Topband: 160 Meter Propagation

Larry Molitor w7iuv@earthlink.net
Sun, 07 Jan 2001 04:37:24 +0000


At 06:32 PM 1/6/01 -0800, k6se@juno.com wrote:

>1) Toward JA is mostly over sea water and to EU is mostly over land.
>2) Toward JA totally avoids the auroral zone and to EU the path goes
>through it.

Earl and others,

I'm still having trouble with this.

 From me to JA is about 20% over land. To EU is about over 55% or 60% land. 
Given the propagation stations in other geographical areas have across 
similar land masses, I cannot believe this would account for more than a 
small fraction of the differences I see. Look at the JA to EU path. 95% 
land, and almost 9000 km. Judging by the DX summit spots, it's not a real 
tough path. I just don't see the evidence that backs up the land mass theory.

The auroral data I use is at:

http://sec.noaa.gov/pmap/pmapN.html

Tonights plot suggests that the path from me to EA is no worse than the 
path from me to JA. Both great circle paths just graze the lowest energy 
level plotted. The path to northern EU is through a high energy area of the 
auroral oval and it's no surprise to me tonight that I can't hear any of 
the posted north and central EU activity. On quiet nights, the oval is 
small enough that my path to EU does not even graze it. These are the times 
that I expect but never see propagation.

The only explanation that I can come up with is that the satellite 
generated charts are not an accurate representation of the area 
dramatically affected by absorption. If the absorption area extends much 
further south than the plots indicate, my path would almost never be out of 
it. I expect that must be the case, but can find no data to back that up.

§

■ Assignment:
Using the message on 160 meter propagation, explain in one to three sentences why the writer is not surprised to be unable to hear the posted north and central EU activity that night.

§

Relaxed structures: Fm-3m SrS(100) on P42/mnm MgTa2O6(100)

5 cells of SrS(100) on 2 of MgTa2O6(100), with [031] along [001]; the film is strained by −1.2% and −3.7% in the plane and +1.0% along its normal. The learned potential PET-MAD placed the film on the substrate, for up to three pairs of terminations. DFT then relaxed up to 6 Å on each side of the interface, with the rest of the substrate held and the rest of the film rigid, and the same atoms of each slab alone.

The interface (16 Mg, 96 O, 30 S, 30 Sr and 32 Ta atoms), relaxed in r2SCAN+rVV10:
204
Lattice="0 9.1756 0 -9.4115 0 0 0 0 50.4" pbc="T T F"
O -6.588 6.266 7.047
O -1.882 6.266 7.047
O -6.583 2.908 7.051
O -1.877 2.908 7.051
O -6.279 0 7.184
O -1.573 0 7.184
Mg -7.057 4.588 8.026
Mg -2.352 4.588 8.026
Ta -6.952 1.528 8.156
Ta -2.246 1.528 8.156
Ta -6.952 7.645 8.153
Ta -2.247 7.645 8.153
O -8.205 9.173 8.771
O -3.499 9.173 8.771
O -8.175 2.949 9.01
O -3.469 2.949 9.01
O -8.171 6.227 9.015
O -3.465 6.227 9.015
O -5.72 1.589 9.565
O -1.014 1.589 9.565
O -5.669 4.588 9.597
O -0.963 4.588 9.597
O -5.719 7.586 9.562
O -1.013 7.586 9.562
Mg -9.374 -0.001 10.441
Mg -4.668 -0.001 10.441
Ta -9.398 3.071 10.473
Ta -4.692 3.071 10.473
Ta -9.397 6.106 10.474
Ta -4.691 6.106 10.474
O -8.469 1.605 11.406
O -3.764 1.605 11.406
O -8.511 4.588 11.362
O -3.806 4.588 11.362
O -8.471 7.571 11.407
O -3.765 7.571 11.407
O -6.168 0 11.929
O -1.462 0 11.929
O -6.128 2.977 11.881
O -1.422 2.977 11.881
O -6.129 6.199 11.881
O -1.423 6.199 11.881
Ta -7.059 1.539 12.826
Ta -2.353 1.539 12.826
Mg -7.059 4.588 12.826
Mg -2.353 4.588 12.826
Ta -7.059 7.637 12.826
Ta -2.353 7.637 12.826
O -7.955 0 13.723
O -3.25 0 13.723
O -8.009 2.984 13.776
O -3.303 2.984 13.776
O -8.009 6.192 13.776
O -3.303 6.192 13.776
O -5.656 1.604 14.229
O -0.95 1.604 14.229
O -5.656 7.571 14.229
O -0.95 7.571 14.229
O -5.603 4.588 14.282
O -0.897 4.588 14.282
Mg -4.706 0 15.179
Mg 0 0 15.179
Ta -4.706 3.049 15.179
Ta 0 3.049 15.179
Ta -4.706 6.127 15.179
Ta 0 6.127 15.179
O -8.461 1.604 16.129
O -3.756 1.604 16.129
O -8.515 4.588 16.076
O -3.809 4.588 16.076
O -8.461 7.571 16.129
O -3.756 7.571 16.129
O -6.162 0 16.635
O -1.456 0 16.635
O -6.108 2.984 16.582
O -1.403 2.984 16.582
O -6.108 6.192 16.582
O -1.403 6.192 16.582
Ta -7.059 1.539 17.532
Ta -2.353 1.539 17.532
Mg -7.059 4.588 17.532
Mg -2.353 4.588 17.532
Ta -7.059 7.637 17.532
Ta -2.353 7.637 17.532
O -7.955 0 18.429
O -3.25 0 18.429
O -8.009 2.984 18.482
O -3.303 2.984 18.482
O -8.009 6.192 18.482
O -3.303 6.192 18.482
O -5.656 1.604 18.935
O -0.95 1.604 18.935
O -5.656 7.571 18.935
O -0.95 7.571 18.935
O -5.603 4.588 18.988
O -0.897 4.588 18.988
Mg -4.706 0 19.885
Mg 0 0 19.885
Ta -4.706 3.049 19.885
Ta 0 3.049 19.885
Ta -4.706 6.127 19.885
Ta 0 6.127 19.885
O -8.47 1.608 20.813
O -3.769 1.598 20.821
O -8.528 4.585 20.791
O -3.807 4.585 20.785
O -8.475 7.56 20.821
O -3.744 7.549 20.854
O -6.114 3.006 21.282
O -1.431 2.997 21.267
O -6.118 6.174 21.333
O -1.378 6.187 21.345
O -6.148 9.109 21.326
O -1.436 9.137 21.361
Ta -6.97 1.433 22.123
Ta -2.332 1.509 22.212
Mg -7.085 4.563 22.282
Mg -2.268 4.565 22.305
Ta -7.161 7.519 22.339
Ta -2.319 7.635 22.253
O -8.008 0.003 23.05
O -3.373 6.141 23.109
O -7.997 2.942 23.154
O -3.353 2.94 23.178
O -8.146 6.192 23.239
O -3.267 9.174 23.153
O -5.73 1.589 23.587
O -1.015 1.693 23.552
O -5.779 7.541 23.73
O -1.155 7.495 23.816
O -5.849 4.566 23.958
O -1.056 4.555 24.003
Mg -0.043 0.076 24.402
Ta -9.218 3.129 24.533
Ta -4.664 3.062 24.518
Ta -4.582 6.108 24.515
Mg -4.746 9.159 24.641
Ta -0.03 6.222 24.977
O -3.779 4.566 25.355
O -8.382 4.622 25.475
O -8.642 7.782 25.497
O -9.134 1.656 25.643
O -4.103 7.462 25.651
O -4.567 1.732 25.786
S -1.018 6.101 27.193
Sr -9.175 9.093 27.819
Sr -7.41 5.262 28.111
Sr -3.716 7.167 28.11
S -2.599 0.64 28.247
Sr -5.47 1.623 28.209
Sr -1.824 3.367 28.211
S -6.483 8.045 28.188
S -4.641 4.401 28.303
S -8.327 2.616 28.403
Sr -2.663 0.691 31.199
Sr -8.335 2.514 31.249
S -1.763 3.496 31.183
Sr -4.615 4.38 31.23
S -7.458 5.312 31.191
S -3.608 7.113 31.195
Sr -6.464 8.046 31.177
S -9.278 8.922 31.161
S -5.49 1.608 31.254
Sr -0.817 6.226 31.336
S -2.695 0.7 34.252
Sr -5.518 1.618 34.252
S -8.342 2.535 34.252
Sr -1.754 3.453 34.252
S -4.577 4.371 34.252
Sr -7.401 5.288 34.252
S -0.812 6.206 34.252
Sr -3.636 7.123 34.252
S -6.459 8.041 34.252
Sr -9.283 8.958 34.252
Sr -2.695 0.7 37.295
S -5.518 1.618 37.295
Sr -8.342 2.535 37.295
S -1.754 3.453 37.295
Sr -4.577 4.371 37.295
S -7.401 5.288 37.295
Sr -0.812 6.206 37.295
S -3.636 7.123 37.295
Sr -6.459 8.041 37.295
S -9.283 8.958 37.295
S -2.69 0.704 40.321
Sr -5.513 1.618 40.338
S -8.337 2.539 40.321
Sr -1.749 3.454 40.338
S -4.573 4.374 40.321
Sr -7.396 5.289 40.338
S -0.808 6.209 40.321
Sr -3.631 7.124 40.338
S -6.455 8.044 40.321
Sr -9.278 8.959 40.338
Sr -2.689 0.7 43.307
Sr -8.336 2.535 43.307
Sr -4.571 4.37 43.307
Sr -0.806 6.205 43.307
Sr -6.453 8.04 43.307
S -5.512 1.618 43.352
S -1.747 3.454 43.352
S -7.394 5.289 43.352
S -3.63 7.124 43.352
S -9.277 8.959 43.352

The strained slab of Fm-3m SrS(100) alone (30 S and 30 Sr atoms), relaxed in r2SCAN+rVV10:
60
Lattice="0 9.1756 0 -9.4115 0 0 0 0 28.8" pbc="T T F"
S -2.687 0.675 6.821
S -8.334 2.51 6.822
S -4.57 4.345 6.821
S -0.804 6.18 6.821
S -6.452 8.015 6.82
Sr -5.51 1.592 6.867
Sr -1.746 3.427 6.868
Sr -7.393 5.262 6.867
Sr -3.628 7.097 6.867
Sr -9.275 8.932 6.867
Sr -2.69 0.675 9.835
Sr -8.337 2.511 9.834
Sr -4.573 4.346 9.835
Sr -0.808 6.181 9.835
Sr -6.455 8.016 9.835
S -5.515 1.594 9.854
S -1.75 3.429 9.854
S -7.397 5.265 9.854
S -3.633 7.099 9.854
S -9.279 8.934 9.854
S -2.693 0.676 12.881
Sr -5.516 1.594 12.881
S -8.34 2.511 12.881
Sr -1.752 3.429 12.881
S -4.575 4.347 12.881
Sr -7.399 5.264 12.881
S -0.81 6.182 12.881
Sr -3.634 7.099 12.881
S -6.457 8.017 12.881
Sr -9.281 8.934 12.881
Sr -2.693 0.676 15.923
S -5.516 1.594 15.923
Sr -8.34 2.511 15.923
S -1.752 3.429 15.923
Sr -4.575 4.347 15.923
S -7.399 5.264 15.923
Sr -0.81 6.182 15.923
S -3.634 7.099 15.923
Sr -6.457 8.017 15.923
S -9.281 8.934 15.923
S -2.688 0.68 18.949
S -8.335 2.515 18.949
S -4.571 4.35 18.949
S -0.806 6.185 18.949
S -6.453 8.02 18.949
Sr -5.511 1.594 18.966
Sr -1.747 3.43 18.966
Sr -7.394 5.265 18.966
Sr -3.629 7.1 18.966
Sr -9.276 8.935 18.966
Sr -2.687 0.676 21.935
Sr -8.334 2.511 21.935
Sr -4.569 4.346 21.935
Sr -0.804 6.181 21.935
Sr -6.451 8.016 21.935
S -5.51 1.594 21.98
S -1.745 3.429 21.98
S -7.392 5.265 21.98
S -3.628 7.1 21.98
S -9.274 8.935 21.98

§

■ Response to this exercise:
That night's plot shows the path to northern EU going through a high energy area of the auroral oval, so the writer finds it no surprise that none of the posted north and central EU activity can be heard.